Lawn Boy by Gary Paulsen
Before I Die by Jenny Downham

Recently, I was complaining to my editor's very cool assistant by way of email that I was experiencing some troubles with my lawnmower. Oh, it had been a longish winter, much of it spent with my wife and me weeding, but when I pulled the machine out of the shed a couple weeks back, either I flooded the thing so it wouldn't start when I pulled, or I'd overfilled it with oil (I can never tell if I'm right at the full line or not so to be on the safe side, I spill some more in), or it could've just been in mower-hybernation still. I'd asked her a day or so before to please please please send me a copy (if one was available) of Graham McNamee's short novel, Sparks (about a boy who's mentally slow but who learns to deal with his learning disability in his own way, but learns, more importantly, that friendship is gads cooler than being "cool"--not as hard pushing a book as his Acceleration, but still good) and Caroline asked if I'd be interested in a copy of Lawn Boy by Paulsen. This is Paulsen at his best in this format, the short short novel, or the long long story (he's done this before with The Rifle, for example, and The Tent (this second one is awesome!)): it's the story about a boy who inherits a rider mower from his long-deceased grandpa. The machine is old but well-kept, and has two speeds: turtle and rabbit. Our hero decides to mow the family's yard, which he gets done quickly, then is hired by a neighbor to do his yard (and so, the lawn boy earns more than enough to buy the inner tube for his ten speed bike he was in need of), then another neighbor hires him and another and another, and the boy's lawnscaping career hops to rabbit gear. And it only speeds up from there. The boy meets Arnold, a hippie throw-back who drinks unsweetened tea that tastes like it's sweetened, who works from home as a stockbroker. So the man brokers a deal with the boy: do my lawn and I'll invest the money I would pay you into the market. And the boy gets rich, fast and filthy. He even owns a prizefighter, Joseph Powdermilk, whose ring name is Joey Pow! It's a funny story and worth putting on one's shelf to pull and then put into the hands of reluctant readers, who themselves might know the lawnmowing business. You never know, you might just make a thousandaire of one of your young readers. Put all kinds of ideas into his/her head. That would be cool.

Jenny Downham's novel is good. It's the story of Tessa Scott, a girl who at 16 is dying of leukemia, and she's got a list, much like the recent movie The Bucket List. Hers includes sex (which at times verges on the near graphic), drug use, breaking the law, and driving (though without a license).

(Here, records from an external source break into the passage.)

Simulation summary

PBE run on Fe6Co6PtNi [P4mm], (100) in-plane biaxial strain of +1%, no out-of-plane cell relaxation finished: net magnetization = 2.02 μ_B/atom
PBE run on lithium iron(III) oxide [I4_1/amd] finished: net magnetization = 0.00 μ_B/atom
rSCAN run on MnAu2 [I4/mmm] finished: net magnetization = 1.36 μ_B/atom; vs experimental value: saturation moment per atom 1.16 μB (in a saturating field, field-induced ferromagnetic state, above 20 kOe)
PBE run on K2NiF4-type distrontium ruthenate finished: net magnetization = 0.05 μ_B/atom
PBE run on vanadium diselenide, 2D sheet finished: net magnetization = 0.22 μ_B/atom
PBE run on Cr5Tl2Sn [F222] finished: net magnetization = 0.00 μ_B/atom
WC run on BaMoP2O8 [C2/m] finished: net magnetization = 0.17 μ_B/atom
PBEsol run on NiAs-type chromium antimonide, at 15 GPa finished: net magnetization = 1.13 μ_B/atom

KErP4O12 (P21) by r2SCAN → formation energy -2.67 eV per atom
Cs2LiCu3F12 (R-3m) by r2SCAN → formation energy -2.22 eV per atom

compound; space group; system; method; remark; electron affinity χ [eV]
(100) ordered AlP0.4As0.6 surface; C2, no. 5; d_slab = 8.8 Å; vdW-DF-cx; -; 4.65
(001) scheelite-type lithium scandium tetrafluoride surface; -; d_slab = 7.5 Å; HSE12s; -; 2.17
(110) ordered Cd0.5Zn0.5S surface; Pmn21, no. 31; d_slab = 6.8 Å; GGA-PBEsol; -; 4.06
RbIF; -; thin film exposing the (101) face, roughly 8 angstroms thick, using the ordered phase's crystallographic axes; LDA; -; 2.97
SrAlSiH; P3m1; (11-20) surface, 4.2 Å film; r²SCAN; -; 3.08
TlCO2H; Pnna; (001) surface, 5.8 Å film; HSE; -; 3.14
CuMnBiSe3; P21/m; (100) surface, 15.1 Å film; HSE; not the ground state; 4.13
AlTiTaO6; P42nm; (100) surface, 9.2 Å film; HSE; -; 4.78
{"compound": "HfCdO3", "space_group": "R-3", "method": "GGA-PBEsol", "median photon energy of the optical transitions [eV]": 7.866}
compound  space group  case  theory  remark  result
gas-phase dissociative electron attachment e⁻ + GaH(OMe) → GaH⁻ + OCH3  -  -  r²SCAN-D4//ωB97X-D3(BJ)  not checked against measurements  thermodynamic threshold energy at 0 K 2.10 eV
glassy InGaZnO4  -  Ga atom (bonded to 4 O; to 5 O without the defect; 2.60 Å from the defect) at an O vacancy holding one H (charge -1; as H on metal; the missing O was bonded to 1 In and 2 Ga; nearest metals Ga at 1.5 Å, Zn at 1.6 Å, Zn at 2.3 Å, Ga at 2.5 Å and Ga at 3.0 Å)  LAK on r²SCAN geometries  such values missed their lab check; a learned potential made the glass; metals trap two of the electrons, and in HSE06 such forms are almost never as stable as charge +1  ⁷¹Ga quadrupole coupling C_Q (eQV_zz/h) 29.2 MHz
polar orthorhombic (Pca21) Hf0.5Zr0.5O2 with Sc on 6.25% of the cation sites and compensating vacancies on 1.56% of the O sites  -  (111) film at -2% biaxial strain, one quasi-random Hf15Zr15Sc2O63 cell  r²SCAN+rVV10  -  mass density 8.149 g/cm3; effective polar phonon wavenumber 322 cm-1
the reaction Co(CH2CHCH2)(CO)2* → Co(CO)2* + CH2CHCH2* on Al/Co-terminated CoAl(110)  -  -  optB88-vdW//rev-vdW-DF2  this method puts whole depositions too far uphill  reaction energy for separately adsorbed reactants and products -0.13 eV
4H-SiC  P63mc  vacancy of C next to a vacancy of Si, 4H polytype, charge -1, spin 1/2, on the quasi-cubic site of C and the quasi-cubic site of Si, about Cs symmetry, nucleus: C with 3 Si at 1.82 to 1.84 Å, with the most spin  DD-PBE0 on HSE06 geometries  -  ¹³C isotropic hyperfine parameter a_iso 103 MHz; ¹³C anisotropic hyperfine parameter b (A∥ = a + 2b) 51.0 MHz; spin density integrated over the atom's Voronoi cell 0.582 electrons
wurtzite-structure Al0.75Sc0.25N with 6.25% cation-site occupancy by silicon and 2.08% charge-compensating metal-site vacancies  -  film orientation (0001), -3% biaxial strain, Al32Sc12Si3N48 simulation cell, one quasi-random structure  r²SCAN+rVV10  the same calculation in HSE06 missed its lab check  computed bandgap (counting any defect levels) 3.05 eV
acetone adsorbed on bare NiAl(110)  -  undissociated, 1.08 molecules/nm²  vdW-DF2  the same calculation in r2SCAN+rVV10 missed its lab check  adsorption energy (negative if bound) -0.40 eV
non-crystalline In–Ga–Zn oxide with [In]:[Ga]:[Zn] = 4:2:3  -  O atom (bonded to 4 In at 2.14 to 2.28 Å), defect-free quenched configuration #4  HSE06 on r²SCAN geometries  such values missed their lab check; a learned potential made the glass  ¹⁷O quadrupole coupling constant (C_Q) 2.28 MHz
amorphous Ta2O5 with 4.7 OH/nm²  -  bis(acetylacetonato)dicarbonylruthenium adsorbed, supercell area of 1.27 nm²  HSE06-D3(BJ)//r²SCAN+rVV10  not checked against measurements; crowded by its periodic images; one patch of a glass that a learned potential made; the slab has a lower form  molecular E_ads, negative for exothermic adsorption -1.90 eV
gas-phase reaction SiCl3OCH(CH2N(CH3)2)(CH3) → CH3CHCHN(CH3)CH3 + SiCl3OH  -  -  RPBE//PBE0-D3(BJ)  not checked against measurements  reaction enthalpy at 298 K -17.9 kJ mol⁻¹
silanol-terminated alpha-quartz SiO2(0001) (9.7 OH nm⁻², all geminal)  -  ordered monolayer of the aminosilane C16H34F3NSi (O-H* + R-SiMe2(NMe2) → O-SiMe2R* + HNMe2, R = 12,12,12-trifluorododecyl), molecular coverage 3.25 nm⁻², 2 per periodic cell  optB88-vdW on rev-vdW-DF2 geometries  this kind of calculation missed its lab check; such changes were mostly too negative  coating-induced vacuum level shift without band bending 0.27 eV
gas-phase oxygen atom transfer (OAT) reaction of Ni(PF3)3 with N2O forming NiO(PF3)3 and N2  -  -  ωB97X-D3(BJ)  -  q(Ni) (Hirshfeld, reactant 1) -0.19 e; length of the reacting N–O bond in the second reactant 1.18 Å; MBO(N–O) for the reacting bond in the second reactant 1.74; Hirshfeld charge of the reacting N atom in the second reactant 0.22 e
In adatom on free-standing 1L 1H-TaS2 with one V_Ta point defect  -  -  rev-vdW-DF2  not checked against measurements; a trap on the path costs more to leave; the highest hop lies on one face, not in the crossing  activation energy for penetration of the sheet from the site where it lands 0.14 eV
Hf0.5Zr0.5O2:Ge (6.25 cat%) in the monoclinic P21/c phase  -  polar-phase (001) in-plane lattice, ε∥ = -2%, this phase in its lowest-energy epitaxial orientation, single quasirandom Hf15Zr15Ge2O64 supercell  DFT (LDA)  not checked against measurements  average clamped static dielectric constant 17.9; static κ normal to the film at fixed strain, long axis out-of-plane, 2-fold axis in-plane 15.2; ⟨ε∞⟩ 5.16; smallest principal component of the clamped static dielectric tensor 15.0; intermediate principal component of the static permittivity tensor (clamped) 18.9; highest principal static k value at fixed strain 19.9
CF3COOH/hydroxylated m-HfO2(-111), OH density 2.3 nm⁻² terminal and 2.3 nm⁻² bridging  -  undissociated, 0.76 molecules/nm²  r²SCAN+rVV10  at best metastable, as a reacted form is lower in r2SCAN+rVV10; a bond of the surface opens  deformation energy of the surface 1.48 eV; E_def(adsorbate) 2.08 eV; interaction energy between the distorted adsorbate and distorted surface -5.48 eV; non-local dispersion part of the adsorption energy -0.44 eV
amorphous Ga-Zn oxide (Ga:Zn = 5:1)  -  Ga atom (bonded to 5 O; 3.51 Å from the defect) at an O vacancy holding one H (charge +1; as H on metal; the missing O was bonded to 3 Ga; nearest metals Ga at 1.8 Å, Ga at 2.2 Å, Ga at 2.4 Å, Ga at 3.3 Å and Ga at 3.5 Å)  DFT (r2SCAN)  not checked against measurements; a learned potential made the glass; without the cell's charged background, about 0.2 eV higher per unit of positive charge; with the core hole its sign may differ  Ga 1s BE shift (initial state only) vs. mean Ga BE of the defect-free film 0.28 eV; Ga 1s BE shift (initial state only, same atom, defective minus pristine) 0.17 eV
gas-phase abstraction Ru(cymene)(tmm) + CH3 → Ru(cyclo[C(C(CH3)2)CHCHC(CH3)CHCH])(tmm) + CH4  -  cymene: p-cymene, tmm: trimethylenemethane  ωB97M-V//ωB97X-D3(BJ)  this method missed its lab check on transition metals' reaction enthalpies  enthalpy of reaction at 298 K -69.6 kJ mol⁻¹; free enthalpy of reaction ΔrG at 100 °C and 1 bar -68.1 kJ mol⁻¹; free enthalpy of reaction ΔrG at 200 °C and 1 bar -67.4 kJ mol⁻¹; free enthalpy of reaction ΔrG at 300 °C and 1 bar -66.5 kJ mol⁻¹; free enthalpy of reaction ΔrG at 400 °C and 1 bar -65.6 kJ mol⁻¹
amorphous-phase Al2O3, θ(F) = 7.2 nm⁻²  -  ligand transfer F* + Si(CH3)4 → CH3* + SiF(CH3)3, which hands CH3 to a top Al atom (originally bonded to 2 O and 2 F), cell area 1.11 nm²  rev-vdW-DF2//r²SCAN+rVV10  r2SCAN+rVV10 missed its lab check on barriers; a higher saddle may lie on the way; one patch of a glass that a learned potential made; the surface is metastable, as it has a lower form  Ea from the adsorbed state 1.31 eV; energy of the transition state relative to the isolated reactants 0.90 eV; Ea,rev (from the adsorbed products) 0.98 eV; overall barrier including desorption (largest rise from any state to a later one) 1.31 eV
rutile TiO2 with 1 Sn for Ti in 8 formula units  -  (101) film clamped to the lattice of MoO2, space group P1, the ideal rutile cell's axes, single domain at 0 K and fixed strain  DFT (PBEsol)  the same calculation in r2SCAN+rVV10 missed its lab check; for one orientation of the dopants; the cell is polar, so this may be a frozen ferroelectric's response; r2SCAN+rVV10 missed a lab check of how strain shifts anatase's soft mode; undoped rutile TiO2 comes out much too soft  out-of-plane induced polarization at 1 MV/cm (softer sense) 11.34 μC/cm²; volumetric energy storage density (ESD) at 1 MV/cm across the film thickness in the softer bias polarity 5.69 J/cm³
glassy In2O3  -  O atom (bonded to 4 In; 2.83 Å from the defect) at an O vacancy holding one H (charge +1; as H on metal; the missing O was bonded to 3 In; nearest metals In at 2.1 Å, In at 2.3 Å, In at 3.1 Å, In at 3.7 Å and In at 3.9 Å)  HSE06 on r²SCAN geometries  such values missed their lab check; a learned potential made the glass; includes a lasting rearrangement of the glass  ¹⁷O quadrupole coupling constant (C_Q) -2.17 MHz
W(110) at a terrace loading of 0.9 F/nm²  -  etch step *WF2 + *F → WF3(g) (the W is an adatom, and takes F from the terrace), cell area 1.13 nm²  r²SCAN+rVV10  -  zero-point correction to the activation barrier 0.00 eV
rock salt lutetium monobismuthide  -  r2SCAN lattice parameters and atomic positions  r²SCAN + SOC  without dispersion, so weakly bound layers or chains may lie too far apart  product of bulk resistivity and electron mean free path, ρ₀λ, for constant mean free path 56.8 ×10⁻¹⁶ Ω m²
the reaction Ir(acac)(CO)2* → Ir(CH3C(O)CC(CH3)O)(CO)2* + H* on Ir(111) precovered with 7.4 Si per nm²  -  1.61 nm² cell, acac: acetylacetonate  harmonic transition-state theory on r²SCAN+rVV10//rev-vdW-DF2  the same calculation in rev-vdW-DF2 missed its lab check on clean surfaces' barriers; may be too fast, as any rise to the separated fragments isn't counted  lg(k_fwd/s⁻¹) at 200 °C 1.4; lg(k_fwd/s⁻¹) at 300 °C 3.6; lg(k_fwd/s⁻¹) at 400 °C 5.2; log10 of the reactive uptake coefficient per gas-surface collision at T = 300 °C 0.0
the aqueous cleavage of the Si-Si bond of SiH2F-SiH3 (a cluster model of silicon) by HF  -  3 further explicit waters, etchant at 1 mol/L, associative path  B3LYP-D4/C-PCM  this method missed its lab check  Gibbs energy change at 25 °C on going from the structure at the foot of the ωB97M-V barrier to the one at its top 105.2 kJ mol⁻¹
EtCOOH adsorbed on hydroxylated monoclinic ZrO2(-111), with 4.5 bridging OH per nm²  -  undissociated, 0.75 molecules/nm²  ωB97M-V//r²SCAN+rVV10  not checked against measurements; at best metastable, as a reacted form is lower in r2SCAN+rVV10; a bond of the surface opens  adsorption energy (negative if bound) -1.50 eV
dissociation of adsorbed CN into C* and N* on Ru(0001)  -  -  optB88-vdW//rev-vdW-DF2  not checked against measurements  reaction energy for separately adsorbed reactants and products -0.90 eV
NH2/NH3-terminated AlN(0001) (3:1, one adsorbate on each top Al atom)  -  surface N atom (bonded to H and Al, and to C of the adsorbate; accepting 2 H bonds from N, donating an H bond to N; level with the adsorbate-free surface's top heavy atom) beside reacted CF2 (turned into CHF2 (with H from the slab, on N)), areal coverage of 1.00 per square nanometer  HSE06 ΔSCF on r²SCAN+rVV10 geometries  its lab check passed, but had no case like this; the slab has an unscreened polarization field; the slab's own field lowers the top's lines by roughly 0.55 eV against the substrate's; other products may be lower  N 1s BE (vs. E_vac of the adsorbate-free surface, one-point calibration to experiment) 402.12 eV; nitrogen 1s core-electron binding energy shift (ΔCEBE) from the same level in the substrate 1.36 eV
first saddle point on the reaction path for Zr–O bond rupture by HCl in water-solvated Zr(OH)2F-OZr(OH)3 (cluster model for ZrO2)  -  3 further explicit waters, etchant at 1 mol/L, its parts already together, a path on which the metal first binds the new group; at this point: Zr-Cl forms  B3LYP-D4/C-PCM  -  Zr–O_LG distance (LG: leaving group) 2.133 Å; magnitude of the imaginary wavenumber 77 cm-1; r(Zr–Cl, forming) 3.330 Å; ∠(incoming group···central atom–leaving group) 70 °
a free-standing (100) film of 6 cation layers cut from non-polar orthorhombic (Pbcn) Hf0.5Zr0.5O2  -  indexed on a 4.9 × 5.7 × 5.2 Å cell, Hf and Zr in alternate planes, in-plane lattice relaxed, with areas as cut, bare  LDA on r²SCAN+rVV10 geometries  not checked against measurements  specific surface energy (mean of both faces) 2.04 J/m²; relative energy ΔE referenced to monoclinic P21/c bulk 822.7 meV per cation; energy of the parent bulk crystal relative to the bulk monoclinic (P21/c) phase 194.4 meV per cation; size of the vacuum-level shift from one face to the other 0.00 eV
YAu3  Pmmn  r2SCAN structure, axes a < c < b  LAK  -  specific Sharvin conductance, (001) plane 0.366 ×10¹⁵ S/m²; specific Sharvin conductance, (100) plane 0.411 ×10¹⁵ S/m²; specific Sharvin conductance, (010) plane 0.454 ×10¹⁵ S/m²; specific Sharvin conductance, (110) plane 0.430 ×10¹⁵ S/m²; specific Sharvin conductance, (101) plane 0.412 ×10¹⁵ S/m²; specific Sharvin conductance, (011) plane 0.422 ×10¹⁵ S/m²
an isolated pair of neutral Ca and Tl atoms  -  lowest electronic state found, relative to the separate atoms  scalar-relativistic CCSD(T)  not checked against measurements  two-body interaction energy at 0.4 Å separation 4297.1 eV; two-body interaction energy at 0.45 Å separation 3044.8 eV; two-body interaction energy at 0.5 Å separation 2221.2 eV; two-body interaction energy at 0.6 Å separation 1262.3 eV; two-body interaction energy at 0.7 Å separation 739.6 eV; two-body interaction energy at 0.8 Å separation 446.9 eV
shorted capacitor of monoclinic (P21/c) HfO2 (001) between Ti-ended TiN(111) electrodes  -  8 cation planes thick, clamped to the polar phase's lattice, twofold axis a along the polar phase's long axis, rock-salt TiN strained to fit the film, abrupt single-domain model, at the wider of its two interfaces  r²SCAN+rVV10  not checked against measurements; the film reconstructed here  surface density of contacts between the film's O and the electrode's Ti 22.9 per nm²; shortest contact distance between film O and electrode Ti atoms 2.01 Å; average O(film)–Ti(electrode) bond length 2.16 Å; surface density of contacts between the film's Hf and the electrode's Ti 25.5 per nm²; shortest contact distance between film Hf and electrode Ti atoms 2.86 Å; average Hf(film)–Ti(electrode) bond length 3.31 Å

DFT (PBEsol) predicts that PtCo₄Ti (F4̄3m) (-1% biaxial strain in the (111) plane) has a net magnetic moment μ of 0.89 μ_B/atom.

r2SCAN meta-GGA gives rock-salt ZnS (-1.6% biaxial strain in the (001) plane) a n at 193 nm of 1.818 and an absorption index k at 193 nm of 2.502. In the lab, unstrained ZnS (zincblende, F-43m) shows a refractive index of 2.26 (at 3000 nm).

r2SCAN meta-GGA predicts that MnMg₂Cl₆ (C2/m) (no spin) (remark: doubtful: it includes the strain energy of another functional's geometry) has an energy relative to the FM-initialized state of 3309 meV per Mn atom.

SevenNet-l3i5 (machine-learned potential) predicts that Co₅Si₃ (Cmmm) has a bulk elastic modulus of 219 GPa.

HSE06@PBE predicts that HgBr₂ (Cmc2₁) has a calculated minimum vertical band gap of 3.339 eV. Experimentally, it has a band gap of 3.6 eV.

DFT (PBEsol) predicts that ZnCaPH (P6₃mc) has a conduction-band effective mass of 0.39 m_e.

r²SCAN+D3(BJ) predicts that C₁₀H₁₀Br₆IN₂P (C2/m) (remark: doubtful) has an orientationally averaged effective hole mass (harmonic average) of 1.356 m_e.

optB86b-vdW predicts that AgHgF5 (Immm) has a density of states N(E) averaged over approximately EF ± 0.2 eV of 0.389 states/eV per atom.

DFT (PBEsol) gives Cu₄Lu (I4/m) an elastic stiffness constant C33 of 118.7 GPa, an elastic stiffness constant C44 of 49.73 GPa, a ν_VRH of 0.373, a longitudinal wave velocity of the polycrystalline aggregate of 3.965 km/s, a polycrystalline shear wave velocity of 1.784 km/s and a Debye temperature from elastic wave velocities of 248.9 K.

vdW-DF2 predicts that InPd₅Zr₄ (P4/mmm) (+2% uniaxial strain along [110]) has a density of states N(E) averaged over approximately EF ± 0.2 eV of 1.003 states/eV per atom.

HSE06 hybrid DFT predicts that TiIn₂RbCl₆ (R3) (-0.75% biaxial strain in the (0001) plane) has a net magnetic moment μ of 0.10 μ_B/atom.

mBEEF predicts that Sn₂MgPb₂S₅ (R3̄m) has a calculated VBM–CBM gap of 0.30 eV.

r2SCAN meta-GGA gives Ag₆TaMg (P4/mmm) (on the lattice of MgTaPd6) a density of states N(E) averaged over approximately EF ± 0.2 eV of 0.558 states/eV per atom.

r²SCAN+D3(BJ) predicts that C₁₄H₈S₂ (P2₁/c) (remark: doubtful: two programs disagree under rVV10) has a unit-cell parameter c of 7.861 angstrom. As measured, C14H8S2 (P21/c) has a = 11.801, b = 5.862, c = 7.933 Å (single crystal, 100 K, single-crystal X-ray diffraction, on the paper's own axes).

DFT-LDA predicts that Zr2Ti2Zn (Cmmm) (remark: doubtful: it includes the strain energy of another functional's geometry) has a heat of formation of -0.03 eV/atom.

r2SCAN meta-GGA gives CuNi₆Ti₅ (Immm) a volume of 13.0 Å³ per atom.

PET-OMat-S (machine-learned potential) predicts that V2MnRu3 (P4/mmm) (remark: not the ground state) has an elastic stiffness constant C44 of 94.54 GPa, a ν_VRH of 0.312, a longitudinal wave velocity of the polycrystalline aggregate of 5.757 km/s, a polycrystalline shear wave velocity of 3.009 km/s and a Debye temperature from elastic wave velocities of 418.9 K.

GW (G0W0 from HSE06) predicts that SnMg₃Si₂O₈ (C2/m) (+2% biaxial strain in the (100) plane) has a calculated minimum vertical band gap of 4.715 eV.

HSE06 hybrid DFT gives AgHf (P4/nmm) (remark: doubtful: it includes the strain energy of another functional's geometry) a heat of formation of -0.10 eV/atom.

DFT (PBEsol) predicts that chalcopyrite InAgS₂ (I4̄2d) (-1.5% uniaxial strain along [110]) has a calculated minimum vertical band gap of 0.266 eV. When unstrained InAgS2 (chalcopyrite, I-42d) is measured, the band gap is 1.9 eV (direct, at unspecified low temperature, electroreflectance).

SevenNet-l3i5 (machine-learned potential) gives Cu₃Co₄ (R3̄m) a volume of 11.4 Å³ per atom.

r2SCAN meta-GGA predicts that VW₂S₃Se₃ (Cm) has a calculated VBM–CBM gap of 0.00 eV.

DFT (PBEsol) gives Tl2GeI4 (I4/mmm) a heat of formation of -0.60 eV/atom.

SevenNet-l3i5 (machine-learned potential) gives BiLuO₂ (R3̄m) a bulk elastic modulus of 106 GPa.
When Ru substituting for Ti (6-fold site) in TiO [P-62m] (1 in 18) is calculated with r2SCAN+rVV10 (remark: doubtful: it includes the strain energy of another functional's geometry), the energy of substitution is 5.25 eV.
We ran LDA on a 2D form of Sc$_2$Sb$_2$Se$_3$Te$_3$ [Cm, no. 8] (number of layers: 2) (remark: doubtful) and found that its electron affinity χ is 4.23 eV.
When the (0001) surface of Bi2Se3 [R-3c] (6.5 Å film) is calculated with PBEsol, the electron affinity χ is 3.92 eV.
When Hf substituting for Nb (site 2 of 2) in NbRh [Pmma] (1 in 12) is calculated with PBEsol, the density of states within about 0.4 eV of the Fermi energy is 0.882 states/eV per atom.
We ran vdW-DF2 on neutral Te$_{Zr}$ in Pt$_2$ZrS$_2$Te$_4$ [P3m1, no. 156] (36-atom cell, μ$_i$ = μ$_i$(pure element)) (remark: doubtful: it includes the strain energy of another functional's geometry) and found that its defect formation enthalpy ΔH$_f$ is 4.59 eV.
When W$_2$Nb$_2$O$_{11}$ [R-3m, no. 166] is calculated with HSE06+D3, the a is 5.632 Å, the lattice constant c is 25.59 Å, the density ρ is 5.169 g/cm^3, the average nearest-neighbor distance is 1.808 Å and the mean interlayer spacing ⟨d⟩ is 8.529 Å.
We ran LDA on As$_{Si}$ (10-fold site) in MoSi$_2$ (molybdenum disilicide) [Pnma, no. 62] (1/16 substitution) and found that its density of states within about 0.4 eV of the Fermi energy is 0.129 states/eV per atom.
We ran PBEsol on neutral v$_{Zn}$ (site 2 of 4) in Zn$_4$Mg$_3$S$_7$ [Cm, no. 8] (42-atom cell, μ$_i$ = μ$_i$(pure element)) (remark: doubtful) and found that its defect formation enthalpy ΔH$_f$ is 4.50 eV.
We ran B3LYP on SrLiAs [Pnma, no. 62] and found that its calculated VBM–CBM gap is 2.20 eV.
We ran HSE06 on a (0 0 1)-oriented surface of PbTe$_2$ [Pa-3, no. 205] (11.4 Å thick) and found that its calculated minimum vertical band gap is 0.957 eV.
We ran HSE06+D3(BJ) on Lu$_{Pt}$ in 1T-platinum diselenide [P-3m1, no. 164] (1/9 substitution) and found that its density of states within about 0.4 eV of the Fermi energy is 0.176 states/eV per atom.
We ran rVV10 on neutral Se$_{i}$ in GaIn$_7$Se$_4$S$_4$ [P1, no. 1] (supercell of 32 atoms) and found that its greatest distance moved by any host atom is 1.555 Å.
DFT results

formula & space group & case & functional & remark & result \\
\hline
α′-CoFe & - & - & MEAM (force field) & without LO-TO splitting & top zone-centre optical mode 287 1/cm \\
TaPtS2Se2 & P-3m1 & +1% biaxial strain in the (0001) plane & PBE+D3(BJ) & - & electronic DOS in a window of about ±0.2 eV centered on the Fermi energy 0.348 states/eV per atom; E_strained − E_unstrained 2.217 meV/atom; mean in-plane stress σ_∥ (positive = tensile) 1.847 GPa \\
WTaS3Se & P3m1 & on the lattice of WReS3Se & PBE+D3(BJ) & - & electronic DOS in a window of about ±0.2 eV centered on the Fermi energy 0.534 states/eV per atom \\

Initially, the items on the list involve only the physical, the egotistical. Eventually, they turn more spiritual (not to be confused with godly, because at no time does Tessa look to God; as a matter of fact, in leaving instructions to her baby brother Cal, she tells him to avoid getting religion). Spiritual, in the sense that she looks to love: first love, the love of family and friends, for family and friends, love for Lauren Tessa, her best friend's yet to be born baby girl. She holds her mother's hand tight, she leans on her father's shoulders the more, she embraces him like a mother would and lets him cry on her shoulder, tells her brother "I love you," and in her final moments so wants to hear those same words, "[l]ike three drops of blood falling onto snow," from her mother, who long ago abandoned them for another man. It's a moving story, and Downham handles the girl's passing well, without letting it get out of hand emotionally.